This weekend there has been rain but last weekend there was sun and I was in Cornwall with a good friend and isn’t it strange how a week can see you in such a different place to the one before? I know, it’s just how time and space works, but how strange to be here in the grey rain, my boots soaked through, my hair wet, when a week ago I sat on a bench in the curve of a cliff and looked out at blue all around me.
We were on the coast path, and we dipped down then up, the bench a grey scratch in the bracken. It was hidden, a little way down from the summit, but we could see it from below and so, when we stood at the top with the world laid out before us, we knew that somewhere there was a narrow path through the undergrowth and we found it.
The bench faced back toward the coast path. There was gorse behind us, far from flowering, a reminder that the spring would smell amazing. In front of us, the brown footpath dipped and rose and dipped out of sight again around endless inlets, the ragged edges of the land. The light filtered through in turquoise patches, the surface of the sea flat, shimmering, and we looked for dolphins, for whales. We thought we saw a seal but it was only a rock, revealed then concealed by the tide.
To our right was the land; the fields with early skylarks, with a chatter of tiny birds we couldn’t identify all clamouring together, with cows walking ponderously towards a jeep bringing food.

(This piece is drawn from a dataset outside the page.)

We ran r2SCAN+rVV10 on the etch step H2O2(g) → H2O (near the surface, with no covalent bond to it) + O (on the site's own Si and its neighbour Si), with the surface's Si-Si (the named bond) parted (the first reaction of H2O2 near the Si-Si dimer bond of (*Si)2(*SiH)Si(OH)) on Si(100)-(2×1):H with one H on each dimer atom (simulation cell with a 1.18 nm² cross-section parallel to the surface) and found that its O–O distance at the saddle point, bond broken by the reaction is 1.68 Å and its lower bound on the imaginary frequency of the first-order saddle point is 352 1/cm.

Computed values

hydroxylated monoclinic ZrO2(-111), with 4.5 bridging OH per nm², surface Zr atom (bonded to 6 O, and to F of the adsorbate; 1.6 Å below the adsorbate-free surface's top heavy atom) beside reacted CF3COOH (split into C2F3O2 (on Zr) and H (on O)), coverage 0.75 per nm² / HSE06 ΔSCF on r2SCAN+rVV10 geometries (remark: its lab check passed, but had no case like this; other products may be lower; less sure for a transition metal in a compound) / ΔEB(Zr 3d5/2) relative to the substrate line -0.26 eV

To our left was the sea, the sweep of blue and silver, and the green nibbled edges of the country.
If we kept going that way, would we reach Lands End? Because I drove down the country, everything I was looking at had to be down. But no - that way was up. If I kept going that way, round all the rough edges and wide seas, I would eventually be home, where I am today, with the mud and the grey that feels like a different world.

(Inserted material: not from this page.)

First-principles data

According to HSE06, ordered Cd0.5Zn0.5Se0.5Te0.5 (space group Pm) has a calculated largest energy gap near the Fermi level of 1.571 eV and a calculated E_LUMO − E_HOMO of 1.571 eV.
At the PBEsol level, a neutral cadmium monovacancy in ordered Mg0.25Cd0.25Zn0.5O (space group R3m) (32-atom cell, from the pure elements) shows an E_form of 4.53 eV.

How strange to have such change. How strange that my sense of where I am and where I’m looking could actually mean nothing at all. How strange that we try to make sense of a landscape that is old and wild based purely on our tiny human perspective. There is a richness, a connection to an ancient time, an oldness to the earth in Cornwall that I do not feel at home, with my paved streets and litter strewn woods, much as I love them. But I take the memory of that place back with me, to hold onto on a grey day like today when everything feels an effort.
When we spend time sitting and looking we learn, in a small way, how little we know, how much more the land knows, and hopefully we learn to respect it a little more.